Many are liable to be furious over the fact that those saved by the Royal Navy went on to execute a terror attack on UK soil
UPDATED MAR 24, 2020
(Source:Getty Images)
(Source:Getty Images)

In a shocker, it has been revealed that the Manchester suicide bomber who killed 22 people had been rescued by the Royal Navy from the war-ravaged country of Libya just three years before he attacked the Ariane Grande concert in May 2017.

Reports said Salman Abedi, born of Libyan parents, was in Libya during his gap year from Manchester College when fighting broke out in August 2014. His younger brother Hashem, who is in a Tripoli jail facing a trial over the attack, was also there with him.

The HMS Enterprise was able to save the then 19-year-old Abedi and Hashem along with more than a hundren British citizen from the Libyan coast take them to Malta, from where they flew back to Britain.

Three years after the dramatic rescue, Abedi set off a bomb inside the Manchester Arena that took the lives of 22 people that included seven children.

The Daily Mail reported that the two of them had been in the crossfire of the fighting in Libya and were among more than 100 British citizens who had been rescued and taken to safety. Images that were released by the Ministry of Defense officials at the time of the incident showed a large group being taken on board the large vessel. The revelation that the brothers were rescued and then committed such an atrocious crime on UK soil will surely make the families of those who lost their lives furious. It is also going to raise questions over possible intelligence failures.

Abedi was a known suspect for the security services and was under surveillance at the time he took the trip to Libya. Unfortunately, the MI5 closed the case on him as a result of mistaken identity just a month before he was rescued. Family friends of the brothers in Libya confirmed that the two of them had been among the 110 British citizens who were rescued from Libya in 2014. One of them said: "They were sent together by the Royal Navy to Malta." 

After they were dropped off in Malta, Abedi and his then 21-year-old brother traveled back to Manchester, where they had been living at the time. After finishing college he studied business management from Salford University. But he dropped out and was radicalized enough to carry out the suicide bombing at the aage of 22.

The Royal Navy had been tasked with picking up the brothers from Libya along with the other Britons on a list that was given to the sailors. By the time this happened, the Foreign Office had already changed its official travel advice to warn any British citizens in Libya to "leave immediately by commercial means" because of all the fighting that was happening around Tripoli and the general instability of the country. The advice had also mentioned that those who could not leave independently could seek "assisted departure".

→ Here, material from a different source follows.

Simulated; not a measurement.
{"material": "AlN with Ge on 6.25% of the cation sites and compensating vacancies on 2.08% of the cation sites, stress-free", "series": ["AlN with 3 X on cation sites and 1 cation vacancy, in a cell of 48 formula units, stress-free: the element X changes", "Wurtzites with 3 Ge on cation sites and 1 cation vacancy, in a cell of 48 formula units, stress-free: the host changes", "AlN with 3n Ge on cation sites and n cation vacancies, in a cell of 48 formula units, stress-free: the number n changes"], "method": "Plane-wave PAW DFT in our DFT code, with static nuclei, in a neutral periodic cell of 48 formula units, Al44Ge3N48. Structures were searched with the learned potential PET-MAD, which also proposed the steps, and relaxed on r²SCAN+rVV10's forces at the k-point (¼, ¼, ¼). Values in r²SCAN, PBEsol and LDA are each relaxed again in that functional, on its own lattice, and HSE06's are single points on the r²SCAN+rVV10 structures. Energies, gaps and charges are taken on four k-points that include Γ, after a search for lower electronic states, which also tries spin in the main method, and in the others if the gap is narrow. A gap is between the last filled and the first empty level there, a defect's included. The smooth cutoff is centred at 570 eV, or 510 eV in HSE06. The cell's size and c/a are free, and it keeps its hexagonal shape. The cations are in one fixed quasi-random arrangement. Coordinations are Hoppe's effective ones, with their weighted bond lengths. The dopants' and vacancies' sites aren't searched again in the reversed state, so it can differ in energy. Uniform reversal is a climbing elastic band on which the columns of atoms along c are held in step. The atoms are otherwise free. A barrier is its top over the starting state. That top wasn't tested for a second unstable direction, so a lower way may lie beside it. The polarisation is half the charge that a reversal moves along c, by Berry phases. Those phases, and the images' and the reversed state's energies, are at (¼, ¼, ¼). The steepest slope is the field along c at which the band's own path would run downhill throughout. Nothing is relaxed in a field, so it only estimates the intrinsic coercive field. Real films switch by nuclei and moving walls, at lower fields. The free path holds no atoms, and its barrier depends on the cell's size. It was searched with PET-MAD, on which its way between the saddles rests. The other methods have only the saddle that is highest in the main one.", "known_errors": ["The checks against measurements give mean differences, for r²SCAN+rVV10 unless another method is named. Our marks were set beforehand. A value's is in brackets, and changes between compositions or stresses have to be within 50% of their size, with 80% going the right way.", "The polarisation, against the remanent one of AlScN, AlBN, AlYN, AlGdN, GaScN and ZnMgO films: 7% off on 15 values (mark 10%); the changes are 37% off; 6 of 6 go the right way. This met our marks.", "The steepest slope of a uniform reversal's energy against its polarisation, in stress-free cells, against alloy films' coercive fields: 4.0 times as large on 9 values (mark 50%). This missed our marks. In clamped AlScN it's 6 times. Films switch by nuclei and moving walls.", "That slope's relative changes, against those of coercive fields: the changes are 39% off; 12 of 14 go the right way. This met our marks.", "Barriers have no measured values. Other dopants weren't checked, nor the effects of vacancies.", "VASP's r²SCAN+rVV10 differs by 1% on 6 barriers (of 228 meV per formula unit on average).", "In undoped crystals, on 24 barriers (of 409 meV per formula unit on average), the differences from the RPA are 3% for r²SCAN+rVV10, 4% for r²SCAN, 8% for PBEsol, 4% for LDA and 2% for HSE06.", "In 48 random cases, a repeat from another seed changed the uniform barriers by 0.2% on average, and 14 meV per formula unit at most. The free path is searched twice, the second time harder, and the lower sound one is kept. In those repeats, which had one search each and their own starting states, its barriers differed by 5.7% on average, and 15 meV per formula unit at most, so a lower path may remain.", "Our DFT code warns that the Berry phases' mesh is coarse, but 2×2×4 k-points changed 7 polarisations by 0.2% at most.", "Another quasi-random arrangement of the dopants changed 12 uniform barriers by 4% on average, and 19 meV per formula unit at most."], "starting_state": {"r²SCAN+rVV10": {"a_A": 3.109, "c_A": 4.98, "c_over_a": 1.602, "mean_u": 0.3828, "least_and_most_buckling_of_a_column_A": [0.3, 0.64], "volume_per_cation_site_A3": 20.84, "by_element": {"Al": {"coordination": 4.0, "bond_A": 1.887, "bader_charge_e": 2.5}, "Ge": {"coordination": 3.9, "bond_A": 1.867, "bader_charge_e": 2.08}, "N": {"coordination": 3.9, "bond_A": 1.886, "bader_charge_e": -2.42}}}, "gap_eV": {"r²SCAN+rVV10": 3.14, "HSE06": 3.96}}, "uniform_reversal": {"by the layered hexagonal structure": {"motion": "Each buckled layer flattens, and buckles the other way.", "barrier_meV_per_formula_unit": {"r²SCAN+rVV10": 226.3, "r²SCAN": 235.7, "PBEsol": 193.8, "LDA": 193.0, "HSE06": 224.5}, "polarisation_uC_per_cm2": {"r²SCAN+rVV10": 134.7, "r²SCAN": 134.5, "PBEsol": 133.5, "LDA": 135.7}, "steepest_slope_as_a_field_there_and_back_MV_per_cm": {"r²SCAN+rVV10": [31.1, 30.8], "r²SCAN": [31.9, 31.7], "PBEsol": [26.9, 26.8], "LDA": [27.4, 27.1]}, "reversed_state's_energy_meV_per_formula_unit": {"r²SCAN+rVV10": 1.7, "r²SCAN": 1.8, "PBEsol": 1.8, "LDA": 1.8}, "r²SCAN+rVV10": {"anions'_mean_travel_against_the_cations_A": 1.178, "effective_charge_of_an_anion_over_that_travel_e": -2.97, "images": {"charge_switched_uC_per_cm2": [0.0, 8.1, 21.2, 41.3, 70.2, 107.8, 137.8, 162.0, 199.6, 228.3, 248.4, 261.5, 269.4], "energy_meV_per_formula_unit": [0.0, 18.0, 69.9, 142.2, 204.5, 225.6, 223.9, 226.6, 204.6, 142.1, 70.3, 18.9, 1.7], "largest_force_left_eV_per_A": 0.07}}, "top": {"r²SCAN+rVV10": {"a_A": 3.272, "c_A": 4.232, "c_over_a": 1.293, "mean_u": 0.523, "least_and_most_buckling_of_a_column_A": [-0.12, -0.09], "volume_per_cation_site_A3": 19.62, "by_element": {"Al": {"coordination": 4.4, "bond_A": 1.929, "bader_charge_e": 2.52}, "Ge": {"coordination": 4.4, "bond_A": 1.907, "bader_charge_e": 2.16}, "N": {"coordination": 4.3, "bond_A": 1.928, "bader_charge_e": -2.45}}}, "gap_eV": {"r²SCAN+rVV10": 3.37, "HSE06": 4.17}}}}, "lowest_free_path_found": {"search": "PET-MAD relaxed 10 paths, towards 1 reversed state. The one that was kept, by its r²SCAN+rVV10 top, began as the route by the layered hexagonal structure, taken by single columns. It has 22 high summits in PET-MAD, of which r²SCAN+rVV10 refined 1.", "barrier_meV_per_formula_unit": {"r²SCAN+rVV10": 81.1, "r²SCAN": 77.8, "PBEsol": 78.6, "LDA": 81.8, "HSE06": 77.8}, "r²SCAN+rVV10": {"barrier_eV_per_cell": 3.89, "barrier_over_the_lowest_uniform_one": 0.36, "columns_at_the_top": {"under a fifth of the way": 15, "on their way": 2, "over four fifths of the way": 7}}, "top": {"r²SCAN+rVV10": {"a_A": 3.119, "c_A": 5.035, "c_over_a": 1.614, "mean_u": 0.4604, "least_and_most_buckling_of_a_column_A": [-0.66, 0.67], "volume_per_cation_site_A3": 21.21, "by_element": {"Al": {"coordination": 3.9, "bond_A": 1.883, "bader_charge_e": 2.5}, "Ge": {"coordination": 3.9, "bond_A": 1.865, "bader_charge_e": 2.09}, "N": {"coordination": 3.9, "bond_A": 1.882, "bader_charge_e": -2.42}}}, "gap_eV": {"r²SCAN+rVV10": 3.09, "HSE06": 3.9}}}, "changes": {"from": "AlN, stress-free", "the barrier to uniform reversal by the layered hexagonal structure, in meV per formula unit": {"r²SCAN+rVV10": 0.1, "r²SCAN": 0.9, "PBEsol": -0.7, "LDA": -1.1, "HSE06": 0.9, "methods_agree_on_the_sign": "too close to tell"}, "the barrier on the lowest free path found, in meV per formula unit": {"r²SCAN+rVV10": -13.9, "r²SCAN": -13.6, "PBEsol": -13.9, "LDA": -14.2, "HSE06": -14.2, "methods_agree_on_the_sign": "yes"}, "the polarisation that reverses by the layered hexagonal structure, in μC/cm²": {"r²SCAN+rVV10": -0.3, "r²SCAN": -0.2, "PBEsol": -0.3, "LDA": -0.3, "methods_agree_on_the_sign": "too close to tell"}}, "r²SCAN+rVV10_structure_at_the_top_by_the_layered_hexagonal_structure": {"cell_A": [[9.816, 0.0, 0.0], [0.0, 11.335, 0.0], [0.0, 0.0, 8.463]], "fractional_positions": {"Al": "0.9984 0.9991 0.9629; 0.1647 0.2508 0.9643; 0.9994 0.1655 0.2130; 0.1656 0.4165 0.2130; 0.9992 0.0002 0.4659; 0.1636 0.2501 0.4646; 0.9994 0.1659 0.7159; 0.1667 0.4166 0.7159; 0.0000 0.5020 0.9634; 0.1710 0.7472 0.9650; 0.0006 0.6681 0.2141; 0.1646 0.9163 0.2071; 0.0008 0.5018 0.4659; 0.1674 0.7491 0.4639; 0.0013 0.6682 0.7146; 0.1671 0.9158 0.7224; 0.3372 0.9977 0.9645; 0.5012 0.2495 0.9696; 0.3311 0.1672 0.2073; 0.4990 0.4160 0.2126; 0.5009 0.2474 0.4599; 0.3313 0.1666 0.7222; 0.3324 0.5047 0.9724; 0.4994 0.7492 0.9630; 0.3380 0.6696 0.2358; 0.5018 0.9125 0.2287; 0.3300 0.4986 0.4575; 0.3406 0.6709 0.6916; 0.5003 0.9108 0.6993; 0.6631 0.9976 0.9643; 0.8332 0.2502 0.9649; 0.6683 0.1652 0.2126; 0.8355 0.4170 0.2135; 0.6674 0.0027 0.4646; 0.8344 0.2499 0.4641; 0.6683 0.1657 0.7161; 0.8347 0.4161 0.7152; 0.6679 0.5037 0.9672; 0.8303 0.7480 0.9605; 0.8325 0.9170 0.2132; 0.6702 0.4963 0.4631; 0.8372 0.7503 0.4691; 0.6585 0.6716 0.6906; 0.8317 0.9164 0.7155", "Ge": "0.3325 0.0023 0.4638; 0.4989 0.4171 0.7157; 0.6609 0.6710 0.2378", "N": "0.9996 0.9995 0.2256; 0.1657 0.2496 0.2245; 0.9995 0.1660 0.4760; 0.1654 0.4141 0.4771; 0.9996 0.9997 0.7259; 0.1657 0.2499 0.7271; 0.9993 0.1661 0.9756; 0.1660 0.4171 0.9745; 0.0003 0.5010 0.2262; 0.1648 0.7531 0.2261; 0.0015 0.6680 0.4767; 0.1685 0.9194 0.4794; 0.0003 0.5007 0.7254; 0.1693 0.7499 0.7253; 0.9997 0.6679 0.9749; 0.1671 0.9172 0.9724; 0.3297 0.0017 0.2256; 0.4995 0.2488 0.2238; 0.3312 0.1680 0.4788; 0.4995 0.4138 0.4768; 0.3344 0.0004 0.7255; 0.4997 0.2519 0.7279; 0.3330 0.1670 0.9732; 0.5011 0.4166 0.9747; 0.3339 0.4960 0.2240; 0.5020 0.7499 0.2135; 0.3206 0.6581 0.4683; 0.4970 0.9316 0.4700; 0.3365 0.4994 0.7283; 0.5005 0.7501 0.7413; 0.3321 0.6659 0.9837; 0.4994 0.9185 0.9823; 0.6690 0.0009 0.2272; 0.8335 0.2505 0.2242; 0.6678 0.1695 0.4769; 0.8359 0.4144 0.4770; 0.6652 0.9997 0.7243; 0.8335 0.2499 0.7273; 0.6667 0.1662 0.9746; 0.8333 0.4174 0.9746; 0.6658 0.4983 0.2269; 0.8328 0.7508 0.2279; 0.6828 0.6573 0.4680; 0.8338 0.9174 0.4772; 0.6635 0.4998 0.7250; 0.8306 0.7490 0.7235; 0.6692 0.6650 0.9845; 0.8323 0.9158 0.9744"}}, "run_times": ["one route's r²SCAN+rVV10 relaxations and elastic bands in our DFT code, with starts and steps from PET-MAD (95 atoms): 406 s on 8 vCPUs (AMD EPYC).", "a search for paths with PET-MAD, and its r²SCAN+rVV10 saddles in our DFT code, 2 runs (95 atoms): 2,155 to 4,707 s each on 16 vCPUs (AMD EPYC).", "r²SCAN+rVV10 single points in our DFT code, with a search for lower electronic states and Bader charges (95 atoms): 222 s on 16 vCPUs (AMD EPYC).", "the phases, bands and saddle relaxed again in r²SCAN, in our DFT code, with steps from PET-MAD (95 atoms): 260 s on 8 vCPUs (AMD EPYC).", "r²SCAN single points in our DFT code, with a search for lower electronic states (95 atoms): 141 s on 16 vCPUs (Intel Xeon).", "the phases, bands and saddle relaxed again in PBEsol, in our DFT code, with steps from PET-MAD (95 atoms): 219 s on 8 vCPUs (AMD EPYC).", "PBEsol single points in our DFT code, with a search for lower electronic states (95 atoms): 106 s on 16 vCPUs (Intel Xeon).", "the phases, bands and saddle relaxed again in LDA, in our DFT code, with steps from PET-MAD (95 atoms): 188 s on 8 vCPUs (AMD EPYC).", "LDA single points in our DFT code, with a search for lower electronic states (95 atoms): 90 s on 16 vCPUs (Intel Xeon).", "HSE06 single points in our DFT code, with a search for lower electronic states (95 atoms): 1,331 s on 16 vCPUs (Intel Xeon).", "r²SCAN+rVV10 single points in our DFT code, with a search for lower electronic states and Berry phases (95 atoms): 70 s on 16 vCPUs (AMD EPYC).", "r²SCAN single points in our DFT code, with a search for lower electronic states and Berry phases (95 atoms): 192 s on 16 vCPUs (Intel Xeon).", "PBEsol single points in our DFT code, with a search for lower electronic states and Berry phases (95 atoms): 139 s on 16 vCPUs (Intel Xeon).", "LDA single points in our DFT code, with a search for lower electronic states and Berry phases (95 atoms): 40 s on 16 vCPUs (AMD EPYC)."]}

Many senior officials keep stressing that Abedi had not been radicalized at the time of the rescue and that it had happened later when he started watching videos on YouTube on how to make a bomb. It has been revealed by one family friend that they were simply there on holiday and had been caught in the wrong place at the wrong time. The friend said: "Salman and Hashem were not involved in fighting at all and they had spent a lot of time with their mother in Tunisia."

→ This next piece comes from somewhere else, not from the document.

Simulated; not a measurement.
{"formula": "Rb2Sr(SeO3)2", "space_group": "R-3m", "property": "orbital make-up of the electronic states", "method": {"name": "r²SCAN, with Löwdin's projections of the states", "program": "our DFT code", "known_error": "In our tests on 61 crystals, our DFT code and VASP agreed within 0.05 eV on a centre and 1 point on a share nine times in ten, but another choice of orbitals often changes a share by 10 to 60% of itself, and typically moves a centre by 0.1 eV, or by 0.3 for an early metal's d and 0.7 for a metal's p."}, "notes": ["Our DFT code projects the states on free atoms' orbitals, made orthogonal by Löwdin's method, and our own script averages over energy, so counts and shares are approximate.", "A shell's centre is the mean energy of the middle 80% of its filled states, over all its element's atoms, and its marks are the means around their 10% and 90% points. Its count includes its share of the bonds, so a formally empty shell has one too.", "What a shell has below the lowest energy that is counted, as in the 2s bands of N, O and F, is left out, so its count can be short.", "Energies are from the valence-band top, and states are counted down to −12 eV, or −17 for Rb 4p. A shell may have gaps between its marks, so its centre is a mean and needn't be a level. Weight in a distant band can pull a mark far out, and the centre too.", "The shares of the highest filled and the lowest empty state are means over any states that are degenerate with them. Those within 0.3 eV can differ, since a flatter band nearby can outweigh that state.", "The rest of the states lies in shells that aren't named, such as most elements' outer s, or in no orbital, as between the atoms. Most metals' empty p shells aren't projected on, so their neighbours' counts and shares take in part of that weight.", "The empty d shell of Sr is projected on for the shares, and not for the counts.", "The d shell of Sr is wide enough to take in part of the neighbours' states, so its weight in the filled states can be too high.", "These states are calculated without spin–orbit coupling, which would split Rb 4p and Se 4p.", "The remaining notes are on the crystal's structure and ground state.", "The gap in r²SCAN is typically 20 to 30% too narrow, by our tests."], "structure": {"cell": {"a": 5.963, "c": 20.202}, "sites": [["Rb", "6c", 0, 0, 0.1977], ["Sr", "3a", 0, 0, 0], ["Se", "6c", 0, 0, 0.3808], ["O", "18h", 0.1499, 0.8501, 0.585]], "relaxed_in": "r²SCAN", "starting_structure": "a calculated one, made by putting other elements into a structure from the Materials Project or the Crystallography Open Database and relaxing it with the learned potential PET-OMat"}, "values": {"filled_shells": {"Rb 4p": {"electrons_per_atom": 6.0, "centre_eV": -9.23, "lower_mark_eV": -9.6, "upper_mark_eV": -9.0}, "Se 4p": {"electrons_per_atom": 2.2, "centre_eV": -4.63, "lower_mark_eV": -5.9, "upper_mark_eV": -1.5}, "O 2p": {"electrons_per_atom": 5.0, "centre_eV": -2.24, "lower_mark_eV": -5.4, "upper_mark_eV": -0.6}}, "shares_within_0.3_eV_of_the_valence_band_top_percent": {"O 2p": 75, "Se 4p": 11, "the rest": 14}, "shares_within_0.3_eV_of_the_conduction_band_bottom_percent": {"Se 4p": 39, "O 2p": 27, "Sr 4d": 5, "the rest": 29}, "shares_of_the_highest_filled_state_percent": {"O 2p": 75, "Se 4p": 11, "the rest": 14}, "shares_of_the_lowest_empty_state_percent": {"Se 4p": 38, "O 2p": 27, "Sr 4d": 2, "the rest": 34}}, "ground_state": {"method": "r²SCAN", "program": "our DFT code", "energy_above_hull_meV_per_atom": 8, "magnetic_order": "none"}, "notes_on_the_results": {"notes": ["The highest energy at which Rb 4p holds most of the states is −8.88 eV, and the next band begins 3.60 eV above that."]}, "run_times": {"this_property": ["Our DFT code, r²SCAN single point with density of states, 2 runs (11 atoms, 5×5×5 k-mesh, 11×11×11 k-mesh for the density of states): 17 to 20 s each on 16 vCPUs (Intel Xeon).", "Of these, the runs added for the analysis of the shells (methods run: r²SCAN) used 4.5 vCPU-minutes.", "Of these, the runs added for the analysis of the band edges (methods run: r²SCAN) used 5.3 vCPU-minutes.", "A calculation may also rest on runs that weren't added for it."]}}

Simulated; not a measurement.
{"formula": "KLiFeBr4", "space_group": "I-4", "property": "Bader charges", "method": {"name": "r²SCAN+U+rVV10 (U = 2.5 eV on Fe), with Bader's analysis of the density", "program": "our DFT code", "known_error": "In our tests on over 100 crystals, our DFT code's and VASP's mean charges of an element differed by 0.01 e in the median, and by about 0.3 e at most, in perchlorates, where our DFT code's match a calculation with all the electrons."}, "notes": ["A Bader charge is not an oxidation state: in a salt it's usually smaller, and in an alloy it also counts how the atoms share the space.", "Our own script averages the atoms' charges, and gives any maximum of the density on a bond between two like atoms of a non-metal or metalloid to those atoms.", "The remaining notes are on the crystal's structure and ground state.", "In our tests on five chlorides and bromides, the gap in r²SCAN with a U was up to 1.5 eV too narrow.", "r²SCAN+U+rVV10 can choose the wrong magnetic order, or give one to a crystal that really has none."], "caution": "The crystal's structure or ground state is in some doubt; see the notes after the results.", "structure": {"cell": {"a": 7.205, "c": 8.589}, "sites": [["K", "2a", 0, 0, 0], ["Li", "2b", 0, 0, 0.5], ["Fe", "2c", 0, 0.5, 0.25], ["Br", "8g", 0.1839, 0.2377, 0.3564]], "relaxed_in": "r²SCAN+U+rVV10 (U = 2.5 eV on Fe)", "starting_structure": "a calculated one from the Alexandria database"}, "values": {"mean_charges_e": {"K": 0.86, "Li": 0.89, "Fe": 1.21, "Br": -0.74}, "mean_basin_volumes_Å3": {"K": 22.4, "Li": 3.8, "Fe": 15.2, "Br": 42.9}}, "ground_state": {"method": "r²SCAN+U+rVV10", "program": "our DFT code", "energy_above_hull_meV_per_atom": 97, "magnetic_order": "antiferromagnetic", "kind_of_order_is_decided_in_this_method": false}, "notes_on_the_results": {"notes": ["The basins leave out 4% of the cell, where the density is under 0.001 electrons per bohr³.", "The remaining notes are on the crystal's structure and ground state.", "The magnetic order is undecided, since the lowest states are too close to rank with confidence.", "The gap depends on the order: in r²SCAN+U+rVV10 and on the same k-points, another state, with a net moment of 4.0 μB per formula unit, has a gap that is 0.09 eV narrower."]}, "run_times": {"this_property": ["Our DFT code, r²SCAN+U+rVV10 single point with Bader charges (14 atoms, 96 k-points, spin-polarised): 45 s on 16 vCPUs (Intel Xeon)."]}}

A report that was made about the Manchester bombing by David Anderson QC had revealed that Abedi had been actively investigated in January 2014, seven months before the Libyan rescue. The report, which was published in December 2017, said that he had been investigated because it was "thought that he might have been an individual who had been seen acting suspiciously with a subject of interest" to the counter-terrorism police.

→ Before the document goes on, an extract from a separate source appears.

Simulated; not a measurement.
{"formula": "PrAl3(BO3)4", "space_group": "C2/c", "property": "effective masses", "method": {"name": "r²SCAN without spin–orbit coupling or phonons, as the bare bands' conductivity masses, averaged over each edge's carriers at 300 K", "program": "Our DFT code and BoltzTraP2 26.3.1"}, "notes": ["A carrier's mass is the harmonic mean over directions.", "The distance to the next band is the least at one k-point, among the states within 0.1 eV of the edge.", "Real 4f levels, which are left out, can lie within the gap, and then take the place of a band edge.", "The remaining notes are on the crystal's structure and ground state.", "Pr is calculated as trivalent, with its 4f electrons held in the core, so their moment and levels are left out. Its PAW file is pslibrary's, regenerated with an added f projector that was set by agreement with VASP.", "Pr's filled 4f level can really lie above the anions' bands, and narrow the gap greatly.", "The gap in r²SCAN is usually too narrow, unless a real 4f level lies inside it."], "caution": "Some of these results are doubtful; see the notes after them.", "structure": {"cell": {"a": 7.282, "b": 9.377, "c": 11.157, "beta": 103.49}, "sites": [["Pr", "4e", 0, 0.0379, 0.25], ["Al", "4e", 0, 0.5899, 0.25], ["Al", "8f", 0.0556, 0.251, 0.5286], ["B", "8f", 0.1925, 0.3159, 0.2222], ["B", "8f", 0.2478, 0.4709, 0.9938], ["O", "8f", 0.0614, 0.2454, 0.1365], ["O", "8f", 0.0941, 0.3982, 0.9252], ["O", "8f", 0.0964, 0.0999, 0.9402], ["O", "8f", 0.1604, 0.2622, 0.7055], ["O", "8f", 0.1861, 0.4584, 0.2432], ["O", "8f", 0.2489, 0.1189, 0.4958]], "relaxed_in": "r²SCAN", "starting_structure": "a calculated one from the Materials Project"}, "values": {"electron_mass_mₑ": 1.9, "electron_masses_by_direction_mₑ": {"at 3° from c": 0.94, "along b": 2.8, "at 3° from the normal to the bc plane": 7.2}, "electron_density_of_states_mass_mₑ": 2.8, "effective_density_of_conduction_states_at_300_K_per_cm3": 1.2e+20, "conduction_bottom_at": "Γ", "distance_to_the_next_conduction_band_eV": 0.43, "hole_mass_mₑ": 4.0, "hole_masses_by_direction_mₑ": {"along b": 2.0, "along [101]": 4.7, "at 23° from [10−1]": 23}, "hole_density_of_states_mass_mₑ": 4.3, "effective_density_of_valence_states_at_300_K_per_cm3": 2.2e+20, "valence_top_at": "Γ", "distance_to_the_next_valence_band_eV": 0.0}, "ground_state": {"method": "r²SCAN", "program": "our DFT code", "energy_above_hull_meV_per_atom": 0, "magnetic_order_without_4f_moments": "none"}, "notes_on_the_results": {"on_the_method": {"known_error": "We have no test on bands as narrow as its holes', whose masses depend strongly on the functional, and whose real carriers often hop as small polarons."}}, "run_times": {"this_property": ["Our DFT code, r²SCAN single point with band energies, 6 runs (40 atoms, 30 k-points): from 11 s (bands at 42 k-points) to 45 s (bands at 320 k-points) on 16 vCPUs (AMD EPYC), summing to 2.7 min.", "BoltzTraP2, band interpolation and Boltzmann transport (40 atoms, 8 bands, 647 irreducible k-points): 23 s on 4 vCPUs (AMD EPYC).", "Together these used 45 vCPU-minutes."]}}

Abedi had, in fact, known the suspect but it turned out to not be the individual seen with. His record was closed in July 2014 and he was classified as a low residual risk. He came under the radar of authorities again in October 2015 because it was alleged that he had been in contact with an Islamic State figure in Libya but this turned out to be false so his file was closed again.

The review concluded by saying that the actions that were taken in relation to Abedi and the decision to shut his file were all the right decisions based on the information that was available at the time.